These documentary evidences repeat what the witnesses stated in court. The only additions are that; (1) the robbery at the Ela Beach Hotel was by a gang of four; and (2) that an account of a possible alibi was given by Steven Haiveta, of being at his parents’ in-laws house at Godorns. There is no evidence of this possible alibi been checked and ruled out against him by the police.


Defence evidence


In your defence, each of you gave a short sworn testimony. Steven Hiaveta, you repeated the story you gave to the police during your record of interview and elaborated on that. You said you were at your parents in-law’s residence as your wife and their daughter had given birth to a child on the 24th of July 2000. You were arrested by Police on the 26th of July 2000, near the Gordons market as you were on your way to pick up something your wife had asked you to collect for her. You did not go with anybody but was apprehended with some other boys and brought to the Godorns Police Station before you were arrested and charged for the robbery. At that time, the police discovered and got from you a sum of K5.20 in coins. That was part of your bus fair.


Hilary Selan gave a story similar to that of Mr. Haiveta. You said your wife also gave birth to a child on the 25th of July 2000, and you were with your wife on the 26th of July 2000, at Waigani. You then went shopping for your newborn baby, equipped with K420.00 from your wife. You did not buy anything and were heading to the Gordons bus stop to catch a PMV home when you were apprehended with several others and brought to the Gordons Police Station. There you were arrested and charged for a robbery at the Ela Beach Hotel earlier that day. Police took the money on you and neither yourself nor your wife has done anything about it.


Your story was not told to the police either at the time of your arrest or during your record of interview. This was necessary for the police to check out your story and see if it is true. If it was true, they could have let you go. However, your failure to tell your story denied the police of that opportunity. Also you did not put your case to the State’s witness in cross-examination for them to comment in fairness. You have therefore, told your story in Court for the first time. The law requires me to and I do view your evidence or story as recent inventions and therefore unreliable in this kind of circumstances: see John Jaminan v. The State (N0.2) [1983] PNGLR 318, following Browne v Dunn (1893) 6 R 67(HL). I therefore reject the whole of your evidence.

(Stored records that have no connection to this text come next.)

First-principles data

compound & symmetry & case & theory & remark & result \\
\hline
monoclinic IGZO & P2/m & Fe_{Ga}, Ga and Zn ordered in rows, charge +1, spin 2, about Cs symmetry, nucleus: O with 1 Fe at 1.81 Å and 3 In at 2.33 to 2.34 Å, 1.81 Å from the atom with the most spin & hybrid DFT (HSE06) & - & ¹⁷O A-tensor eigenvalue of smallest magnitude 7.40 MHz; intermediate-magnitude principal value of the ¹⁷O hyperfine tensor -10.9 MHz; ¹⁷O principal hyperfine coupling constant (largest in magnitude) -11.2 MHz; A_iso^core(¹⁷O) -0.42 MHz \\
cubic tungsten & Im-3m & random distribution of interstitial boron, concentration of 12.0 per 100 host sites & r2SCAN on PBEsol geometries & - & N(EF) 0.46 states/(eV atom) \\
amorphous Al2O3 film on amorphous InGaZnO4 & - & In atom (bonded to 4 O at 2.02 to 2.14 Å; 3.1 Å from the defect's centre; 0.7 Å into the amorphous InGaZnO4 from the interface) at an O vacancy with added N (charge +3; spin moment 2 μB; 2.7 Å into the amorphous InGaZnO4 from the interface) in a stack & hybrid DFT (HSE06) & one small model of the interface; includes a wider rearrangement of the stack; atoms move off their sites & net charge on In from ground-state IAO population analysis 1.28 e \\
silicon (100)-(2×1) with a single chlorine on each dimer atom & - & etch step (*Si)2(*SiCl)GeCl + HCl(g) → (*Si)(*SiCl)GeCl2 + *SiH (HCl breaking the Ge-Si back bond; Ge in place of the reacting Si atom), 1.18 nm² slab cell & ωB97M-V//r2SCAN+rVV10 & not checked against measurements & binding energy of the reactant on the surface before reaction (negative if bound) -0.17 eV; energy change from the separated reactants to the product 0.37 eV \\
a free-standing (111) film of 3 cation layers cut from cubic (Fm-3m) HfO2 & - & bare, held to its symmetry & HSE06 on r2SCAN+rVV10 geometries & this method missed its lab check; keeps its phase only while its symmetry is held; the k-mesh can miss a band edge & ionization energy from the bulk VBM averaged over both surfaces 7.80 eV \\
a-SiO2 slab with 4.1 surface OH per nm² & - & reaction O-[C6H15Si]* + MoCl5 → O-MoCl4* + [C6H15Si]Cl at a full inhibitor layer of butyl(dimethylamino)dimethylsilane (bound by SiMe2(nBu)(NMe2) + H* → SiC6H15* + C2H7N; 2.1 per nm²), less one molecule per cell,, in-plane cell area 1.45 nm² & rev-vdW-DF2//r2SCAN+rVV10 & not checked against measurements; one patch of a glass that a learned potential made; the slab has a lower form & transition-state level, with the zero of energy at the separated reactants 1.43 eV; surface reaction barrier starting from the adsorbed state 2.05 eV; energy of the adsorbed products relative to the separated reactants 0.14 eV; E(separated products) − E(separated reactants) 0.21 eV \\
Ni(111) with adsorbed NO and no other surface species or termination layer & - & associative (non-dissociative) adsorption at 1.20 nm⁻² & rev-vdW-DF2 & - & length of the shortest adsorbate-to-surface N-Ni bond 1.86 angstrom \\
unsupported 3-cation-layer slab model of the brookite TiO2 (001) surface & - & indexed with a = 9.2 Å, b = 5.4 Å, c = 5.1 Å, no adsorbates & r2SCAN+rVV10 & not checked against measurements; it may have no barrier to the lower form; only metastable & surface stress f along the 5.44 Å cell axis (f > 0 for tension) 2.68 N/m; surface stress in the in-plane direction orthogonal to the 5.44 Å edge of the surface cell (positive values tensile) 1.90 N/m; abs. shear surface stress (along the 5.44 Å cell axis) 0.02 N/m \\
cyclic C(CH2CH3)CH2CH2CHCHCH adsorbed on the Ru(0001) surface & - & - & detailed balance with unit sticking on optB88-vdW//rev-vdW-DF2 & the same calculation in rev-vdW-DF2 missed its lab check on binding energies & log10(kd/s⁻¹) for desorption at 200 °C -6.6; log10(kd/s⁻¹) for desorption at 300 °C -2.2; log10(kd/s⁻¹) for desorption at 400 °C 0.8 \\
TiN(111) surface with 1 ML of NH at the lattice positions of the next N layer & - & reaction N-H* + Hf(NMe2)4 → N-Hf(NMe2)3* + HNMe2 (Hf(NMe2)4 = tetrakis(dimethylamido)hafnium), in-plane cell area 0.93 nm² & optB88-vdW//r2SCAN+rVV10 & r2SCAN+rVV10 missed its lab check on barriers; crowded by its periodic images & surface reaction barrier starting from the adsorbed state 0.82 eV; transition-state level, with the zero of energy at the separated reactants -0.29 eV \\
4H-silicon carbide & - & (N_{C}–H_{i}) defect complex, at a cubic (k) C lattice site, total spin moment 0 μB in the +2 charge state and 1 μB in the +1 charge state & hybrid DFT (HSE06) & a lower electronic state was found; it has rearranged away from the named sites; one charge is never the lowest (negative U); the pair isn't bound at some charges; from an extrapolated curve; such values missed their lab check & energy released on relaxing charge state +1 from the equilibrium geometry of charge state +2 to its own 1.41 eV \\
a-Si3N4 with 4.3 NH2/nm² and 4.3 NH/nm² & - & reaction [C2H3O2]* + Mo(C6H6)2 → [C2H3O2]Mo(C6H6)* + C6H6 at a full inhibitor layer of acetic acid (bound by AcOH + NH2* → C2H3O2* + NH3; 4.3 per nm²), in-plane cell area 1.16 nm² & r2SCAN+rVV10 & not checked against measurements; from a constrained structure, not a true saddle; its edge-sharing tetrahedra may be unusually reactive; one patch of a glass that a learned potential made; the slab has a lower form; the true top may be higher & surface reaction barrier starting from the adsorbed state 0.80 eV \\
a-Al2O3 & - & reaction Al-O + H2O → Al-OH + H-O of one molecule with one Al-O bond, averaged over 3 representative bonds & rev-vdW-DF2 on r2SCAN+rVV10 geometries & the same calculation in r2SCAN+rVV10 missed its lab check on reaction energies; a learned potential made the glass; the search is unsure in glasses with a metal; many such bonds gave no path; at some sites the attacked bond doesn't fully break; at some sites it includes a lasting rearrangement of the glass & ΔE_rxn (vs. free molecule + empty glass, negative = favourable) 0.73 eV \\
the gas-phase reaction Ga(tBu)Cl2 → GaCl2 + tBu & - & - & CCSD(T)//PBE0-D3(BJ) & not checked against measurements & BDE_298 285.0 kJ/mol \\
ferroelectric Pca2_1 Hf0.5Zr0.5O2(001) film sandwiched between Mo(110) electrodes under short-circuit conditions & - & 8 cation planes thick, ordered alloy, bcc Mo strained to fit the film, abrupt single-domain model, polarization counted from cubic fluorite, polarized from bottom to top, with one O vacancy between cation planes 3 and 4 from the bottom, on a site that is threefold in the bulk, one per 79 Å², neutral cell & r2SCAN+rVV10 & not checked against measurements; the defect is spread over several sites & electrons transferred from defect to bottom-electrode atoms (Bader) 0.37; net electrons gained by the top electrode's host atoms from the defect (QTAIM) 0.17 \\
reaction NH3* + F* → NH2* + HF* on Rh(111) precovered with 6.0 N per nm² & - & slab cell with a surface area of 1.01 nm² & r2SCAN+rVV10//rev-vdW-DF2 & the same calculation in rev-vdW-DF2 missed its lab check on clean surfaces' barriers; the layer has a lower arrangement that the search missed; a lower minimum lies just before the saddle; the slab's lower magnetic state isn't used & activation energy relative to the separately adsorbed reactants 0.97 eV \\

Eliaza Gauka, you said you were with your an aunt at Gordons on the day of the robbery. From there you went to see your parents at Gerehu. Your mother gave you K50.00 for your cigarettes. You then went to Gordons and went into one of the shops near the Gordons Market and bought a drink. After that you were heading for the market through the Sogeri bus stop. Whilst there, police apprehended you with several others and were taken to the Gordons Police Station.


At the police station, some policemen bashed you up and got from you K49.00 out of the K50.00 your mother had given you. Thereafter, you were taken to the Waigani Police Station and were subjected to further beatings before being taken to the Boroko Police Station.


As with Hilary Selan, you did not tell the police of your whereabouts on the day of the robbery either at the time of your arrest or during your record of interview. Similarly, you did not put your case to the State witness, in fairness for them to comment. Therefore your story in Court is a recent invention and is thus unreliable. I therefore do not believe you and reject your story or evidence.


Assessment of the evidence


After the rejection of Eliza Gauka and Hilary Selan’s evidence, this Court is left with the evidence called for the State and that of Steven Haiveta. As the State has the burden throughout to prove the charge against the three of you beyond any reasonable doubt, I must be first satisfied that, the State has establish a case against each of you. I will then consider your own evidence if need be, to determine whether you have cast any doubt on the State’s case.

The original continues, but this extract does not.